On Jul 9, 2007, at 22:30, J.Pietschmann wrote:
a_l.delmelle wrote in a bugzilla entry:
Hyphenation is, in fact, only applicable to pure alphabetical
Well, no. The pattern based hyphenator can deal with any Unicode
characters (apart from digits, whitespace and the dot, which have
a special meaning in the pattern definitions). If the word parser
would use the character classes from the active pattern file for
parsing words, basically anything could be used. This would only
need a proper interface for retrieving the character classes. The
class canonicalization could even be folded into the parsing process
for better performance.
OK, I see the possibilities. The fact that digits have this special
meaning in the patterns does have its reasons, though.
I have yet to encounter a text in which anything was hyphenated but
words. Dates or timestamps? Digits? Serial numbers? E-mail addresses?

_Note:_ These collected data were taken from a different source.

compound & symmetry & functional & computed E_gap [eV] \\
\hline
BiAlSe2F4 & P-1, #2 & r2SCAN+rVV10 & 0.49 \\
Cd3BeTe4 & Cmc2_1, #36 & hybrid DFT (HSE06) & 1.98 \\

{"compound": "NNb", "space_group": "No. 109", "experiment": "NNb (hexagonal epsilon-NNb, P63/mmc): bulk modulus 373.3 GPa (ceramic, 300 K, ultrasonic interferometry)", "method": "SevenNet-0 (machine-learned potential)", "bulk modulus B0 [GPa]": 310}
{"compound": "Al3CuSc4", "space_group": "No. 229", "method": "r2SCAN meta-GGA", "bulk modulus B0 [GPa]": 84}
{"compound": "diamond-cubic Ge", "experiment": "bulk modulus 75 GPa (diamond, single crystal, adiabatic)", "method": "r2SCAN meta-GGA", "bulk modulus B0 [GPa]": 71}
{"compound": "Ru2PtNi2Al5", "space_group": "P4/mmm", "method": "DFT (PBEsol)", "bulk modulus B0 [GPa]": 194}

| crystal | space group | case | theory | remark | top optical phonon [cm⁻¹] |
|---|---|---|---|---|---|
| ordered AlSCl0.5Br0.5 | #8 | +2.4% biaxial strain in (010), no Poisson relaxation | r2SCAN+D3(BJ) | without LO-TO splitting | 568 |
| Ca-Ni-In-Zn compound CaNi2InZn2 | #164 | at the lattice parameters of CaNi2AgZn2 | MACE-MPA-0 (machine-learned potential) | without LO-TO splitting | 206 |
| SiBr3 (hexabromodisilane) | #148 | - | PBEsol+D3 | without LO-TO splitting | 555 |
| ordered SrCd2Al0.5In0.5Si | #5 | at the lattice parameters of Sr2Zn4AlInSi2 | PET-MAD-S 1.6 (machine-learned potential) | without LO-TO splitting | 422 |
| rubidium yttrium chloride Rb3YCl6 | #148 | at the lattice parameters of Rb3LaCl6 | SevenNet-0 (machine-learned potential) | without LO-TO splitting | 239 |
| Ba-Ni-Cd compound Ba2NiCd | #160 | - | HSE06 | without LO-TO splitting | 136 |
| ordered GeS0.5Se0.25Te0.25 | #8 | under an applied pressure of 1.5 GPa | MACE-MPA-0 (machine-learned potential) | without LO-TO splitting | 240 |
| strontium molybdenum fluoride SrMoF6 | #149 | - | BEEF-vdW | without LO-TO splitting | 576 |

Never seen any of those hyphenated. Wrapped, sometimes, but never
Looked around a bit, and combining 'hyphenation' and 'numbers' only
got me in the direction of hyphenation /of/ numbers when spelled out
completely --as words.
So what I meant by that statement was: Hyphenation makes sense only
in the context of written text, as in relation to a dictionary.
Seems to me the reporter is wrong to expect that sequence of 80+
digits to be hyphenated under any circumstance, and even the comma-
case... Easy enough to come up with such oddities, but when would you
ever really need that? And more importantly: Is it really hyphenation
you would need then?